AKP’s 2019 campaign labels CHP pro-terrorist
An Istanbul prosecutor has launched an investigation against Sezgin Tanrıkulu, a prominent lawmaker from the ranks of the main opposition Republican People’s Party (CHP), over his claims that civilians had been killed by armed drones as part of the anti-terror fight in Turkey’s southeastern region.
What’s more striking is the fact that the judicial move against Tanrıkulu came only a few hours after President Recep Tayyip Erdoğan strongly slammed the CHP member at a press conference before his departure to Kazakhstan on Sept. 8. This picture alone could be seen yet as another example of the deterioration in the implementation of the very principle of the separation of powers, with concerns that Turkish justice has increasingly become politicized in recent years.
Erdoğan’s criticisms toward Tanrıkulu, however, are rather a part of a larger political plan being implemented by the ruling Justice and Development Party (AKP). In a statement on Sept. 6, Erdoğan compared the CHP to terror organizations, saying “Their language is not the normal language of an opposition party; it is almost the language of a terrorist organization.” “Whatever they [terrorist organizations] do, they [the CHP] do the same,” Erdoğan added.
In further remarks on the same issue on Sept. 8, he argued that the CHP was no different from the pro-Kurdish Peoples’ Democratic Party (HDP), describing both parties as having no “national” identity. The AKP and its de facto coalition partner, the Nationalist Movement Party (MHP), are fully national and local, Erdoğan suggested.
Erdoğan’s comparisons on these two parties are being closely followed by the Turkish judiciary. HDP’s co-chairman Selahattin Demirtaş and former co-chairwoman Figen Yüksekdağ have been in prison since late 2016. In addition to them, around nine other HDP lawmakers are also behind bars while four elected lawmakers have lost their seats in parliament with the votes of AKP and MHP deputies.
Many elected mayors from the HDP have been removed from their posts through governmental decisions on grounds they supported terrorist activities. It’s getting much more difficult for the HDP politicians to conduct politics under these conditions.
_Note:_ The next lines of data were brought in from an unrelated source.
Relaxed structures from a DFT study of these cases:
- a single Ru adatom on bare AlN(10-10)
- a 2-atom Ru cluster on bare AlN(10-10)
- a 3-atom Ru cluster on bare AlN(10-10)
- a 4-atom Ru cluster on bare AlN(10-10)
- a 5-atom Ru cluster on bare AlN(10-10)
- a 6-atom Ru cluster on bare AlN(10-10)

They can include metastable forms and reference structures, such as a clean host or a free molecule. Learned potentials proposed many of the starting structures, and made any amorphous part.

A slab (Al48N48Ru4), relaxed in PBEsol with the first 48 atoms held:
100
Lattice="10.556 0 0 -4.6852 8.7729 0 0 0 27.4" pbc="T T F"
N 8.3 0.931 2
N 0.482 2.393 2
N 3.22 3.856 2
N 5.958 5.318 2
N -1.861 6.78 2
N 0.877 8.242 2
Al 1.306 0.851 2.201
Al 4.044 2.313 2.201
Al 6.782 3.775 2.201
Al -1.037 5.237 2.201
Al 1.701 6.699 2.201
Al 4.439 8.161 2.201
Al 6.656 0.716 2.763
N 3.024 0.928 2.84
Al -1.162 2.178 2.763
N 5.762 2.39 2.84
Al 1.576 3.64 2.763
N -2.057 3.853 2.84
Al 4.313 5.102 2.763
N 0.681 5.315 2.84
Al -3.505 6.564 2.763
N 3.419 6.777 2.84
Al -0.767 8.026 2.763
N -4.399 8.239 2.84
N 6.92 0.221 4.64
N -0.898 1.683 4.64
N 1.84 3.146 4.64
N 4.577 4.608 4.64
N -3.241 6.07 4.64
N -0.503 7.532 4.64
Al -0.01 0.019 4.68
Al 2.728 1.482 4.68
Al 5.466 2.944 4.68
Al -2.352 4.406 4.68
Al 0.386 5.868 4.68
Al 3.124 7.33 4.68
Al 5.277 0.003 5.512
N 1.644 0.218 5.535
Al 8.015 1.465 5.512
N 4.381 1.681 5.535
Al 0.197 2.927 5.512
N 7.119 3.143 5.535
Al 2.935 4.389 5.512
N -0.699 4.605 5.535
Al 5.672 5.852 5.512
N 2.039 6.067 5.535
Al -2.146 7.314 5.512
N 4.776 7.529 5.535
N 8.283 0.947 7.323
N 0.479 2.417 7.323
Al 6.835 3.667 7.333
N 3.217 3.885 7.342
Al -0.977 5.133 7.333
N 5.949 5.34 7.321
N -1.875 6.799 7.321
N 0.854 8.26 7.342
Al 1.373 0.736 7.351
Al 4.107 2.199 7.352
Al 1.761 6.583 7.352
Al 4.497 8.042 7.351
Al 6.644 0.74 8.205
N 3.015 0.96 8.237
Al -1.169 2.193 8.183
N 5.76 2.421 8.241
Al 1.562 3.663 8.206
N -2.063 3.865 8.2
Al 4.318 5.15 8.224
N 0.656 5.332 8.243
Al -3.53 6.61 8.208
N 3.397 6.802 8.237
Al -0.809 8.049 8.224
N -4.416 8.271 8.21
N 6.929 0.188 10.046
N -0.874 1.641 9.984
N 1.863 3.12 10.047
Al -2.358 4.421 9.97
N -3.235 6.061 9.986
Al 2.756 1.429 10.114
Al 5.433 2.911 10.071
N 4.616 4.609 10.062
Al 0.43 5.876 10.073
Al 3.154 7.277 10.114
N -0.525 7.5 10.063
Al -4.659 8.727 10.079
Al 5.207 0.1 10.683
Al 2.893 4.503 10.683
Al 8.05 1.446 10.79
Al 0.196 2.885 10.798
N 7.164 3.075 10.817
N -0.668 4.527 10.823
N 1.637 0.227 10.883
N 4.404 1.666 10.913
N 2.039 6.042 10.912
Al 5.681 5.954 10.94
Al -2.236 7.369 10.936
N 4.776 7.537 10.884
Ru 7.368 3.569 12.712
Ru -1.245 4.63 12.695
Ru 6.33 5.482 13.357
Ru -2.267 6.545 13.354

A slab (Al48N48Ru4), relaxed in rev-vdW-DF2 with the first 48 atoms held:
100
Lattice="10.556 0 0 -4.6852 8.7729 0 0 0 27.4" pbc="T T F"
N 8.3 0.931 2
N 0.482 2.393 2
N 3.22 3.856 2
N 5.958 5.318 2
N -1.861 6.78 2
N 0.877 8.242 2
Al 1.306 0.851 2.201
Al 4.044 2.313 2.201
Al 6.782 3.775 2.201
Al -1.037 5.237 2.201
Al 1.701 6.699 2.201
Al 4.439 8.161 2.201
Al 6.656 0.716 2.763
N 3.024 0.928 2.84
Al -1.162 2.178 2.763
N 5.762 2.39 2.84
Al 1.576 3.64 2.763
N -2.057 3.853 2.84
Al 4.313 5.102 2.763
N 0.681 5.315 2.84
Al -3.505 6.564 2.763
N 3.419 6.777 2.84
Al -0.767 8.026 2.763
N -4.399 8.239 2.84
N 6.92 0.221 4.64
N -0.898 1.683 4.64
N 1.84 3.146 4.64
N 4.577 4.608 4.64
N -3.241 6.07 4.64
N -0.503 7.532 4.64
Al -0.01 0.019 4.68
Al 2.728 1.482 4.68
Al 5.466 2.944 4.68
Al -2.352 4.406 4.68
Al 0.386 5.868 4.68
Al 3.124 7.33 4.68
Al 5.277 0.003 5.512
N 1.644 0.218 5.535
Al 8.015 1.465 5.512
N 4.381 1.681 5.535
Al 0.197 2.927 5.512
N 7.119 3.143 5.535
Al 2.935 4.389 5.512
N -0.699 4.605 5.535
Al 5.672 5.852 5.512
N 2.039 6.067 5.535
Al -2.146 7.314 5.512
N 4.776 7.529 5.535
N 8.283 0.947 7.329
N 0.479 2.417 7.328
Al 6.836 3.666 7.339
N 3.217 3.884 7.347
Al -0.976 5.132 7.339
N 5.949 5.34 7.328
N -1.874 6.8 7.328
N 0.855 8.26 7.347
Al 1.374 0.734 7.357
Al 4.107 2.198 7.359
Al 1.761 6.582 7.359
Al 4.498 8.041 7.357
Al 6.644 0.739 8.216
N 3.016 0.96 8.249
Al -1.169 2.192 8.195
Al 1.563 3.663 8.217
N -2.063 3.865 8.213
Al 4.317 5.148 8.236
Al -3.529 6.608 8.222
N 3.397 6.802 8.25
Al -0.807 8.049 8.236
N -4.416 8.27 8.222
N 5.76 2.421 8.254
N 0.656 5.332 8.256
N -0.875 1.644 10.002
Al -2.356 4.416 9.989
N -3.234 6.059 10.008
N 6.928 0.189 10.061
Al 2.757 1.431 10.132
Al 5.44 2.911 10.093
N 1.863 3.122 10.062
N 4.616 4.607 10.08
Al 0.427 5.871 10.095
Al 3.152 7.278 10.133
N -0.524 7.499 10.081
Al -4.661 8.73 10.095
Al 5.211 0.094 10.721
Al 2.896 4.497 10.721
Al 8.051 1.441 10.818
Al 0.199 2.883 10.826
N 7.169 3.076 10.849
N 1.638 0.226 10.897
N 4.406 1.664 10.933
N -0.672 4.524 10.853
N 2.039 6.039 10.932
N 4.776 7.536 10.898
Al 5.679 5.953 10.965
Al -2.233 7.369 10.961
Ru 7.364 3.56 12.77
Ru -1.231 4.628 12.754
Ru 6.321 5.497 13.401
Ru -2.259 6.567 13.397

A slab (Al48N48Ru4, net moment 2 μB), relaxed in PBEsol with the first 48 atoms held:
100
Lattice="10.556 0 0 -4.6852 8.7729 0 0 0 27.4" pbc="T T F"
N 8.3 0.931 2
N 0.482 2.393 2
N 3.22 3.856 2
N 5.958 5.318 2
N -1.861 6.78 2
N 0.877 8.242 2
Al 1.306 0.851 2.201
Al 4.044 2.313 2.201
Al 6.782 3.775 2.201
Al -1.037 5.237 2.201
Al 1.701 6.699 2.201
Al 4.439 8.161 2.201
Al 6.656 0.716 2.763
N 3.024 0.928 2.84
Al -1.162 2.178 2.763
N 5.762 2.39 2.84
Al 1.576 3.64 2.763
N -2.057 3.853 2.84
Al 4.313 5.102 2.763
N 0.681 5.315 2.84
Al -3.505 6.564 2.763
N 3.419 6.777 2.84
Al -0.767 8.026 2.763
N -4.399 8.239 2.84
N 6.92 0.221 4.64
N -0.898 1.683 4.64
N 1.84 3.146 4.64
N 4.577 4.608 4.64
N -3.241 6.07 4.64
N -0.503 7.532 4.64
Al -0.01 0.019 4.68
Al 2.728 1.482 4.68
Al 5.466 2.944 4.68
Al -2.352 4.406 4.68
Al 0.386 5.868 4.68
Al 3.124 7.33 4.68
Al 5.277 0.003 5.512
N 1.644 0.218 5.535
Al 8.015 1.465 5.512
N 4.381 1.681 5.535
Al 0.197 2.927 5.512
N 7.119 3.143 5.535
Al 2.935 4.389 5.512
N -0.699 4.605 5.535
Al 5.672 5.852 5.512
N 2.039 6.067 5.535
Al -2.146 7.314 5.512
N 4.776 7.529 5.535
N 8.296 0.958 7.328
N 0.483 2.418 7.339
N 3.202 3.868 7.297
N 5.961 5.34 7.294
Al 1.745 6.582 7.332
N -1.883 6.798 7.342
Al 4.511 8.059 7.335
N 0.855 8.258 7.326
Al 1.369 0.727 7.375
Al 4.102 2.202 7.354
Al 6.841 3.663 7.353
Al -0.971 5.121 7.369
Al 4.297 5.142 8.136
Al 6.636 0.747 8.168
Al -1.165 2.206 8.204
N 5.754 2.399 8.246
Al 1.584 3.683 8.223
Al 7.009 6.579 8.229
N 3.398 6.814 8.169
Al -0.788 8.046 8.209
N 3.023 0.954 8.27
N 8.482 3.869 8.255
N 0.679 5.353 8.267
N 6.124 8.259 8.273
N 4.596 4.603 9.841
N 6.922 0.194 9.999
N 1.868 3.151 10.044
N 7.296 6.049 10.049
Al 3.141 7.281 9.969
Al 2.706 1.454 10.129
N -0.87 1.643 10.055
Al 5.454 2.966 10.082
Al -2.317 4.404 10.11
N -0.481 7.5 10.064
Al 0.446 5.82 10.157
Al 5.867 8.711 10.165
Al 5.237 0.084 10.724
Al 7.983 1.516 10.701
Al 0.161 3.043 10.695
Al -2.22 7.404 10.704
N 1.645 0.191 10.925
N 7.163 3.095 10.942
Al 3.045 4.415 10.912
N -0.682 4.589 10.916
Al 5.6 5.775 10.948
N 4.383 1.65 11.004
N 2.112 6.086 10.958
N 4.704 7.482 10.963
Ru 3.669 6.344 12.459
Ru 4.217 3.033 12.578
Ru 6.193 4.007 12.597
Ru 4.874 5.4 13.961

A slab (Al48N48Ru4, net moment 6 μB), relaxed in rev-vdW-DF2 with the first 48 atoms held:
100
Lattice="10.556 0 0 -4.6852 8.7729 0 0 0 27.4" pbc="T T F"
N 8.3 0.931 2
N 0.482 2.393 2
N 3.22 3.856 2
N 5.958 5.318 2
N -1.861 6.78 2
N 0.877 8.242 2
Al 1.306 0.851 2.201
Al 4.044 2.313 2.201
Al 6.782 3.775 2.201
Al -1.037 5.237 2.201
Al 1.701 6.699 2.201
Al 4.439 8.161 2.201
Al 6.656 0.716 2.763
N 3.024 0.928 2.84
Al -1.162 2.178 2.763
N 5.762 2.39 2.84
Al 1.576 3.64 2.763
N -2.057 3.853 2.84
Al 4.313 5.102 2.763
N 0.681 5.315 2.84
Al -3.505 6.564 2.763
N 3.419 6.777 2.84
Al -0.767 8.026 2.763
N -4.399 8.239 2.84
N 6.92 0.221 4.64
N -0.898 1.683 4.64
N 1.84 3.146 4.64
N 4.577 4.608 4.64
N -3.241 6.07 4.64
N -0.503 7.532 4.64
Al -0.01 0.019 4.68
Al 2.728 1.482 4.68
Al 5.466 2.944 4.68
Al -2.352 4.406 4.68
Al 0.386 5.868 4.68
Al 3.124 7.33 4.68
Al 5.277 0.003 5.512
N 1.644 0.218 5.535
Al 8.015 1.465 5.512
N 4.381 1.681 5.535
Al 0.197 2.927 5.512
N 7.119 3.143 5.535
Al 2.935 4.389 5.512
N -0.699 4.605 5.535
Al 5.672 5.852 5.512
N 2.039 6.067 5.535
Al -2.146 7.314 5.512
N 4.776 7.529 5.535
N 8.297 0.955 7.334
N 0.477 2.417 7.344
N 3.2 3.868 7.302
N 5.958 5.342 7.302
Al 1.752 6.581 7.349
N -1.877 6.797 7.344
Al 4.509 8.054 7.349
N 0.859 8.258 7.334
Al 1.368 0.729 7.376
Al 4.105 2.199 7.357
Al 6.842 3.662 7.357
Al -0.97 5.118 7.377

The campaign against the opposition has spread to the CHP in mid-June after Enis Berberoğlu, a prominent CHP lawmaker and former journalist, was arrested on espionage charges. That was why CHP leader Kemal Kılıçdaroğlu had initiated his “justice march” from Ankara to Istanbul and a “justice congress” late August. The investigation into Tanrıkulu fuels concerns that this campaign will likely continue in the upcoming months.
Arresting political rivals on baseless grounds is simply not among the characteristics of democratic regimes. Accusing political parties of supporting terrorism and encouraging judicial action against them has no place in political ethics.
The AKP-MHP duo should immediately abandon their plans to win the 2019 elections through a massive crackdown on their political competitors, if they have anything like that in mind.